White-legged Damselfly Investigation Spring 2020 report
The White-legged Damelfly flight season is almost upon us and the British Dragonfly Society is asking members of the public to keep an eye out for this charismatic insect as part of the White-legged Damselfly Investigation Project.
With the assistance of County Dragonfly Recorders ecologists at the BDS have mapped the existing and historic White-legged Damselfly records for the UK. It is clear from the results that many areas of the UK have a lack of sightings from the past 10 years or even longer. However, in many cases it is not clear whether this is a result of a lack of recording effort or because White-legged Damselflies have declined in these areas.

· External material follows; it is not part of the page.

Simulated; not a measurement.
{"formula": "RhPO4", "space_group": "Imma", "property": "phonon spectrum", "method": {"name": "harmonic phonons by finite displacements in r²SCAN", "program": "The DFT code for the forces and phonopy 4.13 for the interpolation, with our own scripts for the force constants and sums", "known_error": "In our tests of r²SCAN on insulators without moments, the highest optical frequency at Γ, without any longitudinal shift, was typically 1.3% from the measured one (91 crystals) and the entropy at 298 K 1.2% (62), with nine in ten within about 6 and 4%, but one soft polar mode was 30% too low."}, "notes": ["The force constants are from frozen waves at 5 distinct wavevectors, on a superlattice that is at least 12 Å across.", "The LO–TO splitting is from Born charges and ε∞ found by perturbation theory with r²SCAN.", "The optical frequencies at Γ are without the shift of the longitudinal modes.", "The sums over the modes are given whether or not the crystal survives to each temperature, and leave out anharmonicity and thermal expansion.", "An instability between the calculated wavevectors could be missed, as could a weak one to a uniform strain.", "The Debye temperature is that of a Debye spectrum with the same mean frequency, and can lie far from the usual one, which rests on the sound waves.", "The dispersion's lines are in the reciprocal axes of the conventional cell, and run from Γ up to the wave that doubles the primitive cell. A point with * is interpolated, which is least sure for the lowest branches, and can make a real mode imaginary. At ζ = 0 the longitudinal modes have their shift for that direction. Only the lowest and the highest modes are listed, and … stands for the rest.", "Wavevectors q are in the reciprocal axes of the conventional cell. After ≡ comes the shortest equivalent one.", "The remaining notes are on the crystal's structure and ground state.", "In our tests on compounds of Rh, Ir, Pd, Pt or Au with oxygen or a halogen, the gap in r²SCAN was typically 30 to 50% narrower than HSE06's, which may itself be too wide."], "structure": {"cell": {"a": 10.419, "b": 13.165, "c": 6.413}, "sites": [["Rh", "4a", 0, 0, 0], ["Rh", "8g", 0.25, 0.1314, 0.25], ["P", "4e", 0, 0.25, 0.0808], ["P", "8g", 0.25, 0.5758, 0.25], ["O", "8h", 0, 0.1535, 0.9522], ["O", "8i", 0.1223, 0.25, 0.2267], ["O", "16j", 0.1373, 0.0069, 0.2223], ["O", "16j", 0.2243, 0.1386, 0.5604]], "relaxed_in": "r²SCAN", "starting_structure": "a calculated one from the Materials Project"}, "values": {"has_imaginary_modes": false, "highest_frequency_cm-1": 1270, "optical_frequencies_at_gamma_cm-1": [89, 106, 112, 141, 152, 155, 156, 157, 169, 173, 179, 194, 201, 204, 207, 214, 220, 222, 228, 237, 241, 242, 248, 248, 249, 252, 255, 266, 270, 276, 280, 297, 302, 308, 313, 316, 321, 326, 342, 346, 365, 372, 399, 401, 406, 409, 412, 418, 421, 435, 440, 440, 444, 455, 459, 471, 472, 512, 513, 516, 537, 538, 539, 542, 554, 556, 556, 560, 580, 588, 591, 596, 599, 618, 631, 649, 656, 660, 669, 670, 692, 786, 793, 831, 856, 858, 862, 874, 880, 883, 894, 908, 919, 1024, 1062, 1088, 1135, 1146, 1147, 1161, 1161, 1168, 1170, 1171, 1176], "highest_longitudinal_frequency_at_gamma_cm-1": 1259, "frequencies_at_zone_boundary_cm-1": {"q = (0, 0, 1) ≡ (0, 1, 0)": [63, 68, 84, 89, 102, 107, 116, 131, 136, 139, 162, 166, 174, 194, 198, 207, 211, 217, 217, 221, 225, 228, 232, 236, 237, 246, 246, 251, 256, 258, 266, 269, 280, 283, 290, 292, 301, 320, 326, 332, 333, 337, 350, 354, 383, 392, 395, 396, 402, 413, 414, 414, 432, 443, 443, 453, 456, 458, 468, 472, 516, 518, 519, 526, 541, 547, 548, 548, 560, 562, 563, 577, 581, 594, 600, 604, 621, 623, 649, 654, 665, 669, 686, 708, 789, 795, 822, 837, 861, 873, 883, 884, 885, 903, 922, 927, 1027, 1067, 1087, 1138, 1142, 1151, 1162, 1167, 1169, 1169, 1178, 1179], "q = (1/2, 1/2, 0)": [66, 66, 88, 88, 111, 111, 124, 124, 148, 148, 149, 149, 186, 186, 207, 207, 215, 215, 216, 216, 224, 224, 233, 233, 239, 239, 245, 245, 256, 256, 272, 272, 281, 281, 287, 287, 317, 317, 326, 326, 337, 337, 347, 347, 385, 385, 401, 401, 413, 413, 418, 418, 437, 437, 447, 447, 458, 458, 465, 465, 518, 518, 529, 529, 537, 537, 550, 550, 557, 557, 574, 574, 589, 589, 610, 610, 613, 613, 654, 654, 669, 669, 686, 686, 806, 806, 820, 820, 874, 874, 881, 881, 904, 904, 917, 917, 1036, 1036, 1137, 1137, 1146, 1146, 1162, 1162, 1164, 1164, 1175, 1175], "q = (1/2, 0, 1/2)": [73, 86, 115, 118, 126, 137, 142, 144, 146, 153, 166, 171, 172, 176, 188, 190, 200, 202, 207, 213, 221, 241, 242, 243, 248, 255, 256, 264, 265, 276, 282, 284, 294, 298, 300, 311, 313, 316, 331, 331, 335, 343, 346, 357, 374, 384, 387, 390, 396, 401, 409, 415, 419, 430, 445, 449, 450, 458, 465, 469, 514, 517, 528, 533, 546, 547, 547, 559, 561, 570, 571, 573, 581, 598, 600, 600, 622, 626, 653, 654, 671, 674, 686, 688, 791, 792, 829, 843, 857, 864, 879, 885, 889, 905, 910, 913, 1026, 1066, 1088, 1102, 1105, 1107, 1115, 1164, 1231, 1234, 1254, 1261], "q = (0, 1/2, 1/2)": [90, 97, 106, 123, 127, 131, 147, 149, 156, 162, 163, 164, 170, 173, 176, 182, 198, 206, 217, 218, 227, 228, 233, 236, 244, 251, 252, 256, 281, 290, 290, 291, 294, 298, 301, 304, 306, 323, 324, 331, 331, 343, 345, 346, 383, 384, 391, 393, 395, 400, 410, 411, 425, 431, 443, 450, 458, 459, 462, 462, 515, 516, 532, 534, 544, 545, 548, 560, 561, 564, 564, 582, 590, 592, 609, 611, 612, 615, 651, 660, 668, 677, 685, 691, 800, 805, 813, 824, 871, 874, 882, 884, 884, 905, 907, 907, 1035, 1037, 1104, 1105, 1107, 1108, 1140, 1141, 1231, 1234, 1251, 1265]}, "dispersion_cm-1": {"(ζ, 0, 0)": {"ζ = 0": [0, 0, 0, 89, 106, 112, 141, 152, 155, 156, 157, 169, 173, 179, 194, 201, 204, "…", 1161, 1168, 1170, 1171, 1176], "ζ = 1/2*": [51, 58, 83, 101, 104, 107, 117, 132, 141, 144, 166, 167, 167, 181, 199, "…", 1167, 1168, 1171, 1171, 1177], "ζ = 1": [63, 68, 84, 89, 102, 107, 116, 131, 136, 139, 162, 166, 174, 194, 198, "…", 1167, 1169, 1169, 1178, 1179]}, "(0, ζ, 0)": {"ζ = 0": [0, 0, 0, 89, 106, 112, 141, 152, 155, 156, 157, 169, 173, 179, 196, 201, 204, "…", 1168, 1170, 1171, 1176, 1178], "ζ = 1/2*": [39, 47, 78, 95, 110, 110, 115, 140, 142, 148, 153, 166, 189, 192, 200, "…", 1163, 1164, 1173, 1176, 1179], "ζ = 1": [63, 68, 84, 89, 102, 107, 116, 131, 136, 139, 162, 166, 174, 194, 198, "…", 1167, 1169, 1169, 1178, 1179]}, "(0, 0, ζ)": {"ζ = 0": [0, 0, 0, 89, 106, 112, 141, 152, 155, 156, 157, 169, 173, 179, 194, 201, 204, "…", 1161, 1168, 1170, 1176, 1259], "ζ = 1/2*": [90, 93, 108, 114, 121, 136, 137, 143, 147, 160, 169, 171, 172, 174, 184, "…", 1168, 1231, 1234, 1252, 1267], "ζ = 1": [63, 68, 84, 89, 102, 107, 116, 131, 136, 139, 162, 166, 174, 194, 198, "…", 1167, 1169, 1169, 1178, 1179]}}, "density_of_states": {"bin_width_cm-1": 100, "percent_of_modes": [2, 13, 18, 12, 11, 13, 9, 1, 7, 3, 2, 6, 2]}, "mean_frequency_cm-1": 509, "mean_frequency_by_element_cm-1": {"Rh": 258, "P": 621, "O": 544}, "debye_temperature_of_the_mean_frequency_K": 977, "widest_gap_cm-1": 78, "branch_groups": [{"branches": 60, "range_cm-1": [0, 478], "kinetic_energy_percent": {"O": 60, "Rh": 28, "P": 12}}, {"branches": 18, "range_cm-1": [510, 633], "kinetic_energy_percent": {"O": 77, "P": 17}}, {"branches": 6, "range_cm-1": [649, 708], "kinetic_energy_percent": {"O": 81, "P": 16}}, {"branches": 12, "range_cm-1": [786, 966], "kinetic_energy_percent": {"O": 77, "P": 22}}, {"branches": 2, "range_cm-1": [1024, 1068], "kinetic_energy_percent": {"O": 80, "P": 20}}, {"branches": 10, "range_cm-1": [1087, 1270], "kinetic_energy_percent": {"O": 66, "P": 34}}], "zero_point_energy_meV_per_atom": 94.7, "vibrational_free_energy_meV_per_atom": {"50 K": 95, "100 K": 94, "200 K": 88, "298 K": 77, "600 K": 11, "1000 K": -127}, "vibrational_entropy_J_per_K_mol_atoms": {"50 K": 0.6, "100 K": 2.7, "200 K": 8.4, "298 K": 13.9, "600 K": 27.1, "1000 K": 38.6}, "isochoric_heat_capacity_J_per_K_mol_atoms": {"50 K": 1.4, "100 K": 5.2, "200 K": 11.6, "298 K": 15.8, "600 K": 21.5, "1000 K": 23.5}, "isochoric_specific_heat_at_298_K_J_per_g_K": 0.48, "mean_on_site_force_constant_N_per_m": {"Rh": 525, "P": 929, "O": 364}, "rms_displacement_along_one_axis_at_298_K_Å": {"Rh": 0.054, "P": 0.06, "O": 0.078}, "rms_displacement_along_one_axis_at_0_K_Å": {"Rh": 0.029, "P": 0.038, "O": 0.053}, "rms_displacement_by_axis_at_298_K_Å": {"Rh": {"a": 0.054, "b": 0.053, "c": 0.055}, "P": {"a": 0.062, "b": 0.058, "c": 0.058}, "O": {"a": 0.084, "b": 0.074, "c": 0.077}}}, "ground_state": {"method": "r²SCAN", "program": "dft", "energy_above_hull_meV_per_atom": 0, "magnetic_order": "none"}, "notes_on_the_results": {"notes": ["The zone's boundary is listed only where a wave doubles the cell. The softest mode there has 57% of its kinetic energy on Rh, 31% on O and 12% on P, and moves the atoms mostly along c."]}, "run_times": {"this_property": ["r²SCAN single point, 138 runs: from 26 s (36 atoms, 64 k-points) to 2.0 min (72 atoms, 32 k-points) on 16 vCPUs (AMD EPYC), summing to 2.3 h.", "r²SCAN DFPT permittivity and Born charges with their ground state (36 atoms, 45 k-points, further k-points of its own for the field's response): 97 s on 16 vCPUs (AMD EPYC).", "phonopy, phonon spectrum and thermal properties from given force constants (36 atoms): 10 s on 4 vCPUs (AMD EPYC).", "phonopy, phonon density of states from given force constants (36 atoms): 5 s on 4 vCPUs (AMD EPYC).", "phonopy, phonon dispersion from given force constants (36 atoms): 2 s on 4 vCPUs (AMD EPYC).", "Together these used 38 vCPU-hours."]}}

As a result we are asking members of the public to keep an eye out for this species over the spring and summer months to help improve our understanding of the species status in the UK.
Map of counties were you might see White-legged Damselflies (Pink counties are a priority for further survey work).
The White-legged Damelfly can be seen on the wing from May through to the end of August (June and July are the peak months) near slow flowing rivers and streams, as well as ponds and lakes.
Unlike more common species of blue/black Damselflies, such as Common Blue and Azure, the White-legged Damselfly has some unique features that help separate it. These are:
- Pale colouration (blue males, creamy yellow-green females and immature adult)
- Pale brown wing spots
- Fine black markings
- Pale legs
Male (by Dave Mitchellsmall)
Female (by Paul Ritchie)
Immature male (by Steve Plume)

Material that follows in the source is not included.